The difference goes into the pockets of consumers, a gap that adds up to more than $100-million in the first year of the carbon tax and grows to around $250-million in the following two years.
In effect, businesses are shielding consumers from the full effects of the carbon tax.
I found this odd as no reference to such a split appears in the actual budget. So I called a colleague at the BC Ministry of Finance, who told me that this is what they told reporters in the lock-up based on some back-of-the-envelope calculations.
When I pressed he noted that this does not take into account at all the extent to which businesses will pass the cost on to others. Technically speaking, businesses can pass the cost of a tax forward to consumers through higher prices, “backwards” to workers through lower wages, or absorb it in lower profits. The tax incidence literature generally presumes that taxes show up in lower wages, though personally I suspect that they show up in higher consumer prices. Empirically, no one really knows.
So it seems very likely that most of the carbon tax attributed to business by Brethour would in fact not be paid by business through lower profits (or not much anyway). There may be a few exceptions for companies that are almost exclusively exporters or who have to contend with unusual market structures on the labour and/or product sides.

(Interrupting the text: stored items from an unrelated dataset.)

{"compound": "LaSbFe2O6", "space_group": "R3", "method": "PET-OMat-S (machine-learned potential)", "bulk elastic modulus [GPa]": 100}
{"compound": "EuSnN2", "space_group": "P3m1", "method": "MACE-MPA-0 (machine-learned potential)", "bulk elastic modulus [GPa]": 67}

{"compound": "monoclinic CoNbPt6", "space_group": "C2/m", "method": "r²SCAN", "density of electronic states at ε_F [per eV per atom]": 0.63}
First-principles data

According to DD-PBE0 on HSE06 geometries, substitutional titanium on the gallium site ($\mathrm{Ti_{Ga}}$) in wurtzite gallium mononitride [No. 186] (charge 0, spin 1/2, about Cs symmetry, nucleus: Ga with 4 N at 1.94 to 1.96 Å, 3.23 Å from the atom with the most spin, mean of 2 alike) (remark: the sign means little, as η is near 1) has a ⁶⁹Ga quadrupolar coupling constant C$_{Q}$ of 2.87 MHz.
At the PBEsol on HSE06 geometries level, C on O's site in β-Ga2O3 [C2/m] (charge +1, spin 1/2, on the O site with 3 Ga at a mean 1.87 Å, about Cs symmetry, nucleus: Ga with 5 O at 1.91 to 2.10 Å and 1 C at 2.27 Å, 2.27 Å from the atom with the most spin) (remark: this charge is never the stable one; the sign means little, as η is near 1) shows a ⁶⁹Ga quadrupolar coupling constant C$_{Q}$ of 10.4 MHz.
Computed values

formula & symmetry & case & functional & remark & electron affinity [eV] \\
\hline
TiHf2Se6 & C2/m, no. 12 & nanosheet, 2 ML & r²SCAN+D3(BJ) & - & 5.36 \\
3R-tungsten disulfide & - & nanosheet, 2 ML & PBE & doubtful & 3.66 \\
Al4PAs2Sb & P3m1, no. 156 & (11-20) surface plane, slab thickness = 10.2 Å & PBE0@PBE & - & 3.33 \\
ordered AlP0.5As0.5 & R3m, no. 160 & (11-20) surface plane, slab thickness = 3.9 Å & r²SCAN+D4 & - & 3.69 \\
PdRb2C2 & P-3m1, no. 164 & (11-20) surface plane, slab thickness = 5.3 Å & PBE & - & 0.65 \\
ferroelectric LiTaO3 & R3c & (11-20) surface, 10.4 Å film & LDA & - & 3.67 \\
Mo3TeSe5 & - & nanosheet & PBE & doubtful & 3.98 \\
PtK2S2 & Immm, no. 71 & (010) surface plane, slab thickness = 13.7 Å & LAK & - & 3.24 \\
brucite-type H2CdO2 & - & nanosheet, 4 ML & PBEsol+D3(BJ) & - & 2.45 \\
AlGaInAs3 & - & (100)-oriented film, approximately 8 Å in thickness, {100}-oriented in the parent tetragonal frame, phosphorus in place of the outermost arsenic & r²SCAN+D3(BJ) & - & 4.10 \\
GaAlS3 & Cc & (010) surface, 6.4 Å film & HSE06@PBE & - & 3.41 \\
Ga2NAs & P3m1, no. 156 & (11-20) surface plane, slab thickness = 3.6 Å & PBEsol & - & 3.29 \\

But the notion that business will bear two-thirds of the tax while getting back only one-third of the recycled revenues strikes me as incorrect – the reality will be the opposite with business getting back more in tax cuts than they pay in the carbon tax.
I think that it’s pretty safe to suppose that businesses will pass only pretty much all of the tax. And if there are sectors that don’t pay the tax and which are competing for the same workers, then not a lot will be passed on to workers, either.
Eventually, consumers will have to pay the tax, in one form or another.